Dif-Fusion: Toward High Color Fidelity in Infrared and Visible Image Fusion With Diffusion Models

IEEE Trans Image Process. 2023:32:5705-5720. doi: 10.1109/TIP.2023.3322046. Epub 2023 Oct 24.

Abstract

Color plays an important role in human visual perception, reflecting the spectrum of objects. However, the existing infrared and visible image fusion methods rarely explore how to handle multi-spectral/channel data directly and achieve high color fidelity. This paper addresses the above issue by proposing a novel method with diffusion models, termed as Dif-Fusion, to generate the distribution of the multi-channel input data, which increases the ability of multi-source information aggregation and the fidelity of colors. In specific, instead of converting multi-channel images into single-channel data in existing fusion methods, we create the multi-channel data distribution with a denoising network in a latent space with forward and reverse diffusion process. Then, we use the the denoising network to extract the multi-channel diffusion features with both visible and infrared information. Finally, we feed the multi-channel diffusion features to the multi-channel fusion module to directly generate the three-channel fused image. To retain the texture and intensity information, we propose multi-channel gradient loss and intensity loss. Along with the current evaluation metrics for measuring texture and intensity fidelity, we introduce Delta E as a new evaluation metric to quantify color fidelity. Extensive experiments indicate that our method is more effective than other state-of-the-art image fusion methods, especially in color fidelity. The source code is available at https://github.com/GeoVectorMatrix/Dif-Fusion.

# [Work order]
According to the abstract on infrared and visible image fusion, which new evaluation metric is introduced to quantify color fidelity?

# [Available data]
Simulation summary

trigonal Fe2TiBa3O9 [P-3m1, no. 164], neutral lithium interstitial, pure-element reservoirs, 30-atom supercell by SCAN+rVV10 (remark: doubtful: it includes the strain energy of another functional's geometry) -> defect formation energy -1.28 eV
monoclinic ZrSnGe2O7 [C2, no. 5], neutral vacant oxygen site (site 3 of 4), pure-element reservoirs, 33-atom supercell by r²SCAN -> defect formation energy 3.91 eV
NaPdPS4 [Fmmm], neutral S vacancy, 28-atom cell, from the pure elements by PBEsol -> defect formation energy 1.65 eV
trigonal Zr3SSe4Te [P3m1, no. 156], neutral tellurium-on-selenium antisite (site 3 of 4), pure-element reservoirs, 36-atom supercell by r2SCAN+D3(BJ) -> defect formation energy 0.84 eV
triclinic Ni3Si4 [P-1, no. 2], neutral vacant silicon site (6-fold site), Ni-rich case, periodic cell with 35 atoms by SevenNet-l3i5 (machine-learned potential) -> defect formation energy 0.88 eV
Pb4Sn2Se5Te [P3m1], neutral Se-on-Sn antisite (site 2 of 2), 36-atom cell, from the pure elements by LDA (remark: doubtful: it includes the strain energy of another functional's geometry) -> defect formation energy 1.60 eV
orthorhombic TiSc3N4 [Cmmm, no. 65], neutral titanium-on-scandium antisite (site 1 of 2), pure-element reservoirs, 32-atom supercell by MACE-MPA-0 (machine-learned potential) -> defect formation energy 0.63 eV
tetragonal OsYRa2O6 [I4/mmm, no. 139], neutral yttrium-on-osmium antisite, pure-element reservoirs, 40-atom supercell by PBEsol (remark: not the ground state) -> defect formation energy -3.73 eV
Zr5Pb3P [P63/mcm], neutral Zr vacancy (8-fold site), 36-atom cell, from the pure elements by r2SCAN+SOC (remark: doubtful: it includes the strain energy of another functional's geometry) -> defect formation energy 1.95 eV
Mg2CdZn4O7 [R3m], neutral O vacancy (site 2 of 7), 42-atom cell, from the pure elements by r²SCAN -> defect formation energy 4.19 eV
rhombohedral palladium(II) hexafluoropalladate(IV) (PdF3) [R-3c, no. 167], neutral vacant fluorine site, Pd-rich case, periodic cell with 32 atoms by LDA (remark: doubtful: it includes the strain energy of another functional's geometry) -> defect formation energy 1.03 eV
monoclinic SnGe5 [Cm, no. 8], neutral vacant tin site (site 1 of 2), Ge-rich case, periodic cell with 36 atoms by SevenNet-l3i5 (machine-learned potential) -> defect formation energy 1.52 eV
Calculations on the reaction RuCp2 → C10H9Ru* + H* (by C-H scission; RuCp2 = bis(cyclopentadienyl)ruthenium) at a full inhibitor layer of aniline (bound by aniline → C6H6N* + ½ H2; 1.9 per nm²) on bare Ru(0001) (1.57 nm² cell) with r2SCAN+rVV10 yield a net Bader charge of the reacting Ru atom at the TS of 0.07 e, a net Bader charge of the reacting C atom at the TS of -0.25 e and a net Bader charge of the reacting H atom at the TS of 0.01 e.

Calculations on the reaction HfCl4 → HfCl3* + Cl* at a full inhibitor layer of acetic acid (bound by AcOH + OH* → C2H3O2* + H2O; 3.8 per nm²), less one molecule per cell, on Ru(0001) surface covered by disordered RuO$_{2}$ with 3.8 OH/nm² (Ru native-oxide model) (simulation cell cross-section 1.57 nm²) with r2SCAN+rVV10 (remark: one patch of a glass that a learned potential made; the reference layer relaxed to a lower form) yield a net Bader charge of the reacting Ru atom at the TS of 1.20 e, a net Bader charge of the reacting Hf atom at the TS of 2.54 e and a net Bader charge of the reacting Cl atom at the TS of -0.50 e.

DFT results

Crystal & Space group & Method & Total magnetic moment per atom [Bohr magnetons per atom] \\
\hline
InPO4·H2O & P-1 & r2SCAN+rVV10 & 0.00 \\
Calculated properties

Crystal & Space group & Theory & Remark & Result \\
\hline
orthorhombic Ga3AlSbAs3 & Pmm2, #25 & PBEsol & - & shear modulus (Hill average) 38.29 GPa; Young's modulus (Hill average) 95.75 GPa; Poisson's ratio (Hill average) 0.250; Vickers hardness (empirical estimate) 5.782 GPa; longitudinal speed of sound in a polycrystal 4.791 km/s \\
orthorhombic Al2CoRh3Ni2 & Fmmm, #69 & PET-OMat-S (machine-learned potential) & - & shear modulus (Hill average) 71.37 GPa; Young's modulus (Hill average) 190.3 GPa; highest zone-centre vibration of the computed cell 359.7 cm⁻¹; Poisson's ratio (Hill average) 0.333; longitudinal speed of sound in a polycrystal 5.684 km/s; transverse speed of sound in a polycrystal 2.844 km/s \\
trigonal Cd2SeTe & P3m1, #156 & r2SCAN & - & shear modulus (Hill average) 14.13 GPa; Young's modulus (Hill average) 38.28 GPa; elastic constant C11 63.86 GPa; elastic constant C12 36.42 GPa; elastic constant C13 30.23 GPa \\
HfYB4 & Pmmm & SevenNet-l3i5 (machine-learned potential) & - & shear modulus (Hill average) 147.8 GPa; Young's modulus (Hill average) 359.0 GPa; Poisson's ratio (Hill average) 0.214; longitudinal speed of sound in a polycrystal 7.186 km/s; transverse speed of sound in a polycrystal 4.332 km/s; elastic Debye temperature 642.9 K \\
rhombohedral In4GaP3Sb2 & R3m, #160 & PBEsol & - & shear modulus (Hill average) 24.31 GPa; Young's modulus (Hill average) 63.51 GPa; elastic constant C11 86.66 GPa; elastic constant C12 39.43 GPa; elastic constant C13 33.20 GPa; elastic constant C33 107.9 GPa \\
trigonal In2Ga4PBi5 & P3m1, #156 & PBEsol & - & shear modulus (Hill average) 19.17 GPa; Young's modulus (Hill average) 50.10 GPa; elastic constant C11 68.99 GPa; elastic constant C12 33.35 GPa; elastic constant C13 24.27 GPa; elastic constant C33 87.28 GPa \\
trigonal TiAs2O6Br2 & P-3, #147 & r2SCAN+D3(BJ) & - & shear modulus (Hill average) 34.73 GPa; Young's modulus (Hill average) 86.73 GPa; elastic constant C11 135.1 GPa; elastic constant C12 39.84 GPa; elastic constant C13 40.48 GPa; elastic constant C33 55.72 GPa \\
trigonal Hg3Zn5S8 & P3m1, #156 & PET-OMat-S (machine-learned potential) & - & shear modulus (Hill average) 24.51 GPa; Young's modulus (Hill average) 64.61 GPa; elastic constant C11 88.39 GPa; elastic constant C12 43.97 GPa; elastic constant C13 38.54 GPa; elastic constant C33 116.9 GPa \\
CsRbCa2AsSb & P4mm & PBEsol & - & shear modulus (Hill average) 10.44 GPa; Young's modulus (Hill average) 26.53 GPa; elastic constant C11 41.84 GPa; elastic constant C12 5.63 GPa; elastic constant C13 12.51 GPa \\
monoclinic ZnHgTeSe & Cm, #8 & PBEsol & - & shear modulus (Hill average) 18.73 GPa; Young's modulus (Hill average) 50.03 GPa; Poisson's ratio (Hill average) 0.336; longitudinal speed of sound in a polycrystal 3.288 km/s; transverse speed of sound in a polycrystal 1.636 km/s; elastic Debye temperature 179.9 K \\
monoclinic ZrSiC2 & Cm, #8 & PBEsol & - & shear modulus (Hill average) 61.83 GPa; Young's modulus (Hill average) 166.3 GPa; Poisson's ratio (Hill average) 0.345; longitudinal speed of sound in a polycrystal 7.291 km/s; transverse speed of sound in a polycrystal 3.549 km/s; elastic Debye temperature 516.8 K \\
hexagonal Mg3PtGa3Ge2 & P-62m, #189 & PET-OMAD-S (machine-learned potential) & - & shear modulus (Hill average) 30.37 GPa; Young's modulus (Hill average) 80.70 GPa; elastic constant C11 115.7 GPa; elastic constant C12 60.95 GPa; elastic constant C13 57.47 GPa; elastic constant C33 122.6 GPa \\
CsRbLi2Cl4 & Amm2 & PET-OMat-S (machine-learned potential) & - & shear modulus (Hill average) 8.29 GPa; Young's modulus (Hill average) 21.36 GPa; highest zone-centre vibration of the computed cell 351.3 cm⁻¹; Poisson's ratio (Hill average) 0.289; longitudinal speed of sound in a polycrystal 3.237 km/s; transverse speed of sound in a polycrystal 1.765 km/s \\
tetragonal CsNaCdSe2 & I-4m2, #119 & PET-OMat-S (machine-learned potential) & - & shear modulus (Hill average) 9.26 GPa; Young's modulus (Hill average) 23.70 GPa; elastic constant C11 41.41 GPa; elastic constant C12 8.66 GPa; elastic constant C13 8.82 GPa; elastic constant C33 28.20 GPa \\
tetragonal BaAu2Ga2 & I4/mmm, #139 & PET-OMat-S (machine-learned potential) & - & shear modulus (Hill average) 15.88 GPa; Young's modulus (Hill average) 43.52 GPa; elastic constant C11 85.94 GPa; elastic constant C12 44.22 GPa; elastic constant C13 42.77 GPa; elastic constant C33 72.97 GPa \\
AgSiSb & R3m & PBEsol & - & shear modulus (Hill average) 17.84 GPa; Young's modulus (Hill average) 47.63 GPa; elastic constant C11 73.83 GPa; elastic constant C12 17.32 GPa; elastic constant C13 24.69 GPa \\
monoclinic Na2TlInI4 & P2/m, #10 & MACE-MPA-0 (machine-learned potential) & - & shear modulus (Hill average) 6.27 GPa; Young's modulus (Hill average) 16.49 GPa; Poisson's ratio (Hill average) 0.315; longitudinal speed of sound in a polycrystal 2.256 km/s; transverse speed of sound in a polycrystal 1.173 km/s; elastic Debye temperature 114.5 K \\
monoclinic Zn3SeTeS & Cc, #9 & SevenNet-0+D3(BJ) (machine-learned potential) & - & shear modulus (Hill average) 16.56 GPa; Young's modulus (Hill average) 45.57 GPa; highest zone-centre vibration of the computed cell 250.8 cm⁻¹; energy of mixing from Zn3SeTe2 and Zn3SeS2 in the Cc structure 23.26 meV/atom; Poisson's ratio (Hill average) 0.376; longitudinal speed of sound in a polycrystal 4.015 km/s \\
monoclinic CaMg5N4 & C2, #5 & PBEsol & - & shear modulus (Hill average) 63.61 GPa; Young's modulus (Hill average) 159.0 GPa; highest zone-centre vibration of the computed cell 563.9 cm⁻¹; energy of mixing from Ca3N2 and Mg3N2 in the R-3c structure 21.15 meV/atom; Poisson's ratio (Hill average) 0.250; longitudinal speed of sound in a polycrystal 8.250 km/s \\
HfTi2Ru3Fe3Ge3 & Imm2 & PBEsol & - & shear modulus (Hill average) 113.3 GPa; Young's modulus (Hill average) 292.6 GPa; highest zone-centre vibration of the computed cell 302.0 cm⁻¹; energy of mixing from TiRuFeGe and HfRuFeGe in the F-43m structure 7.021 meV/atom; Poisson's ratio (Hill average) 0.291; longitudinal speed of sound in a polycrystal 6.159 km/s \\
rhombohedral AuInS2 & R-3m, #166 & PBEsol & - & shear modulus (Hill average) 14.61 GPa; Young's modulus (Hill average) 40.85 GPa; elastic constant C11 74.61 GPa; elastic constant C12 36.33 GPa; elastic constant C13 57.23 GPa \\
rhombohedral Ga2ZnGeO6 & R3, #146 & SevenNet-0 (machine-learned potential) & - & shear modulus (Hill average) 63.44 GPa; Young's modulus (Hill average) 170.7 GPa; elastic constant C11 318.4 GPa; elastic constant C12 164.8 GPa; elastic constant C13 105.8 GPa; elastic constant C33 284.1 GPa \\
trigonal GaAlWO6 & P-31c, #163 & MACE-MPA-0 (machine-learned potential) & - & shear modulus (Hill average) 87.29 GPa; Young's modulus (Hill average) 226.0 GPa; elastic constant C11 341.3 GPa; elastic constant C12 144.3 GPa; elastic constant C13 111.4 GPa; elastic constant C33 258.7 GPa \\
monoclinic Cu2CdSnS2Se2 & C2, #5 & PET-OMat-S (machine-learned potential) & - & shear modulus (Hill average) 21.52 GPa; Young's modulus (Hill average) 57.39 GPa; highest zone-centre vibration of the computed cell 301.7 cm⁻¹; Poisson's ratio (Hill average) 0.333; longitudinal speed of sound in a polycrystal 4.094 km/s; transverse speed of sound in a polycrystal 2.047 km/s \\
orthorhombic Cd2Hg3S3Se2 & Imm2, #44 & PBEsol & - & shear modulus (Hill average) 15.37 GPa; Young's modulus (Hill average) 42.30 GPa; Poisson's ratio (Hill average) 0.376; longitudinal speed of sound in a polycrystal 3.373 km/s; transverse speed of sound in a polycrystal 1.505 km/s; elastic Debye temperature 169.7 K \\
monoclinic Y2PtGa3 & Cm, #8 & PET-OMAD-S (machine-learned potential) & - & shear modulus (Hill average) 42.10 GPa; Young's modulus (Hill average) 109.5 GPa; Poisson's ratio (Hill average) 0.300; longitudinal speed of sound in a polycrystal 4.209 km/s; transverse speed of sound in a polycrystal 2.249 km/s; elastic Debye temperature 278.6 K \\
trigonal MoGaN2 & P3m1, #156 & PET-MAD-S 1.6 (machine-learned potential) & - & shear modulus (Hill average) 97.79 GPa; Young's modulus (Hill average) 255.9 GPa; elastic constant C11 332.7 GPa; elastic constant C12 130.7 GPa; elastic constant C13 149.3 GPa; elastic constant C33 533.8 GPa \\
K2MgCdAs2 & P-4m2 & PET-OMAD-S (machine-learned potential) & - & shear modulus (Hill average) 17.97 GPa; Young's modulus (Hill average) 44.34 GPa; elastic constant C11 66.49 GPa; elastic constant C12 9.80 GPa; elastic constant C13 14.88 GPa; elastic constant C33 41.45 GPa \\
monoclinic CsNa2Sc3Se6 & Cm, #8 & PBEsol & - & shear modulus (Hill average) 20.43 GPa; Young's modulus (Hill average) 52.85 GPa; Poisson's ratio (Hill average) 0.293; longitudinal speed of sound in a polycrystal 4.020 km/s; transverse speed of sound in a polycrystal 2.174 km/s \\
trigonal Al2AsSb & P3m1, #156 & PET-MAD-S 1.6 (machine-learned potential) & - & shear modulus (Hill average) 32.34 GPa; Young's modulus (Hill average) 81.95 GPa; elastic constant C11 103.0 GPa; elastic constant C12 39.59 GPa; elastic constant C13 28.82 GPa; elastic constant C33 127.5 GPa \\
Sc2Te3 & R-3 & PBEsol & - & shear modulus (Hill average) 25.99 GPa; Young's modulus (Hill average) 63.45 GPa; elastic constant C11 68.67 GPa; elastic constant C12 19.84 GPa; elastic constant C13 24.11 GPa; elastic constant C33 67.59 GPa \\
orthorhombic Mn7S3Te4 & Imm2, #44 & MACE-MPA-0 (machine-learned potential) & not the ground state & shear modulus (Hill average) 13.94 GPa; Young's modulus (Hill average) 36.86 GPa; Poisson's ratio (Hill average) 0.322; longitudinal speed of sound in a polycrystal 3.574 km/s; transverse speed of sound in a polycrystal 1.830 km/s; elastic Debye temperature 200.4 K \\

# [Exercise answer]
Delta E